In a family offense proceeding pursuant to Family Court Act article 8, Bashir Haj Daoud appeals from an order of protection of the Family Court, Nassau County (Zimmerman, J.), dated June 6, 2011, which, after a hearing, and, in effect, upon a finding that he had committed a family offense, directed him, inter alia, to stay away from the petitioner until and including June 5, 2012.
Ordered that the order of protection is reversed, on the law, without costs or disbursements, the petition is denied, and the proceeding is dismissed.
The allegations in a family offense proceeding seeking the issuance of an order of protection must be "supported by a fair preponderance of the evidence" (Family Ct Act § 832; see Matter of Aruti v Aruti, 88 AD3d 700, 701 [2011]; Matter of Ungar v Ungar, 80 AD3d 771 [2011]; Matter of Pearlman v Pearlman, 78 AD3d 711, 712 [2010]; Matter of Thomas v Thomas, 72 AD3d 834, 835 [2010]). "Only competent, material and relevant evidence may be admitted in a fact-finding hearing" (Family Ct Act § 834; see Matter of Belinda YY. v Lee ZZ., 74 AD3d 1394, 1395 [2010]).

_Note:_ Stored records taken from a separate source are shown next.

Relaxed point defects in Sc4HfN5 (Immm)

Each is one defect in a periodic cell, named by the atoms that it adds and removes. Nearby atoms may have rearranged, and its site needn't be the most stable one. Unless it was free, the lattice is the bulk crystal's, which may come from another functional.

One Sc vacancy (Hf6N30Sc23), relaxed in r2SCAN:
59
Lattice="-3.1835 -8.9818 0 -9.5506 0 0 4.7753 -2.2454 -7.9655" pbc="T T T"
N -1.592 -8.981 -7.958
N 1.597 -9.002 -7.959
Hf -4.777 -6.719 -7.953
N -4.777 -4.493 -7.956
N -1.679 -4.491 -7.872
N 1.679 -4.497 -7.872
Hf -4.775 -2.26 -7.944
N -0.001 -2.265 -6.458
Sc -6.365 -8.988 -6.352
Sc -3.177 -8.972 -6.369
Sc -0.009 -8.992 -6.356
N -6.361 -6.74 -6.409
N -3.192 -6.737 -6.413
N 0.001 -6.725 -6.428
Sc 0 -4.496 -6.373
N -3.187 -2.244 -6.434
N 3.186 -2.242 -6.432
Sc -6.363 -4.488 -6.318
Sc -3.189 -4.487 -6.318
N -7.961 -8.991 -4.761
N -4.767 -8.975 -4.787
N -1.6 -8.973 -4.792
N -1.585 -4.502 -4.766
N 1.583 -4.504 -4.766
Sc -1.586 -2.247 -4.774
Sc 1.586 -2.247 -4.774
Sc -7.951 -6.732 -4.743
Sc -4.782 -6.747 -4.733
Sc -1.596 -6.735 -4.748
N -4.775 -4.477 -4.73
Sc -4.776 -2.242 -4.67
N -6.473 -2.244 -3.297
N -3.079 -2.244 -3.296
Sc -9.527 -9.028 -3.191
Sc -6.396 -9.039 -3.186
Sc -3.182 -8.994 -3.222
N -9.555 -6.728 -3.192
N -6.368 -6.74 -3.194
N -3.18 -6.75 -3.187
Sc -0.003 -4.484 -3.223
Sc -6.34 -4.432 -3.173
Sc -3.209 -4.44 -3.172
N 0 -2.244 -3.199
N -11.131 -8.996 -1.556
N -4.787 -9.01 -1.553
Sc -4.782 -6.753 -1.617
Sc -7.953 -6.722 -1.624
Sc -1.592 -6.738 -1.62
Sc -7.916 -2.242 -1.645
Sc -1.636 -2.25 -1.642
N -7.961 -8.866 -1.534
N -4.773 -4.608 -1.519
N -7.947 -4.463 -1.542
N -1.605 -4.479 -1.545
N -9.558 -6.716 -0.001
Hf -6.333 -4.425 -0.033
Hf -3.216 -4.43 -0.028
Hf -6.336 -0.069 -0.046
Hf -3.218 -0.071 -0.046

One N vacancy (Hf6N29Sc24), relaxed in r2SCAN:
59
Lattice="-3.1835 -8.9818 0 -9.5506 0 0 4.7753 -2.2454 -7.9655" pbc="T T T"
Hf -4.771 -6.748 -7.961
Hf -1.597 -6.749 -7.962
N -6.366 -6.734 -6.408
N -3.185 -6.737 -6.404
N 0 -6.736 -6.41
N -3.183 -2.244 -6.4
N -0.008 -2.249 -6.399
N 3.191 -2.245 -6.4
Sc -6.37 -8.986 -6.332
Sc -3.174 -8.975 -6.345
Sc -0.005 -8.975 -6.343
Sc -6.373 -4.499 -6.339
Sc -3.182 -4.484 -6.337
Sc 0.005 -4.497 -6.339
N -7.952 -8.989 -4.771
N -4.782 -8.991 -4.768
N -1.591 -8.983 -4.779
Sc -7.966 -6.729 -4.766
Sc -4.774 -6.739 -4.778
Sc -1.585 -6.746 -4.766
N -4.769 -4.481 -4.767
N -1.598 -4.483 -4.767
N 1.592 -4.491 -4.776
Sc -4.838 -2.247 -4.826
Sc -1.528 -2.243 -4.828
Sc 1.592 -2.244 -4.765
Sc -9.545 -8.987 -3.201
Sc -3.19 -8.987 -3.201
Sc -6.366 -8.896 -3.201
N -9.55 -6.735 -3.189
N -6.368 -6.747 -3.19
N -3.182 -6.725 -3.19
Sc -3.185 -4.577 -3.209
Sc -6.36 -4.485 -3.205
Sc -0.006 -4.485 -3.208
N -6.355 -2.245 -3.185
N -0.012 -2.247 -3.185
N -11.142 -8.982 -1.561
N -7.954 -8.985 -1.565
N -4.78 -8.99 -1.567
Sc -7.965 -6.731 -1.621
Sc -4.776 -6.735 -1.607
Sc -1.585 -6.742 -1.622
N -7.959 -4.49 -1.553
N -4.77 -4.484 -1.561
N -1.596 -4.487 -1.557
Sc -7.959 -2.246 -1.625
Sc -4.838 -2.247 -1.559
Sc -1.53 -2.242 -1.56
Hf -9.556 -8.971 -0.003
Hf -3.177 -8.967 -0.002
N -9.55 -6.737 0
N -6.367 -6.737 -0.001
N -3.183 -6.738 -0.002
Hf -3.182 -4.491 -0.008
N -9.557 -2.245 -0.007
N -6.361 -2.242 -0.007
N -3.183 -2.245 -0.01
Hf -3.184 -0.003 -0.007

Here, the evidence submitted in support of the petition consisted solely of inadmissible hearsay. The petitioner therefore failed to establish the allegations in the petition by competent evidence (see Family Ct Act § 834; Matter of Belinda YY. v Lee ZZ., 74 AD3d at 1395; Dorene L. v Dhaneswar R., 29 Misc 3d 462 [2010], affd 89 AD3d 428 [2011]). Accordingly, the order of protection must be reversed, the petition denied, and the proceeding dismissed. Skelos, J.P., Dickerson, Eng and Sgroi, JJ., concur.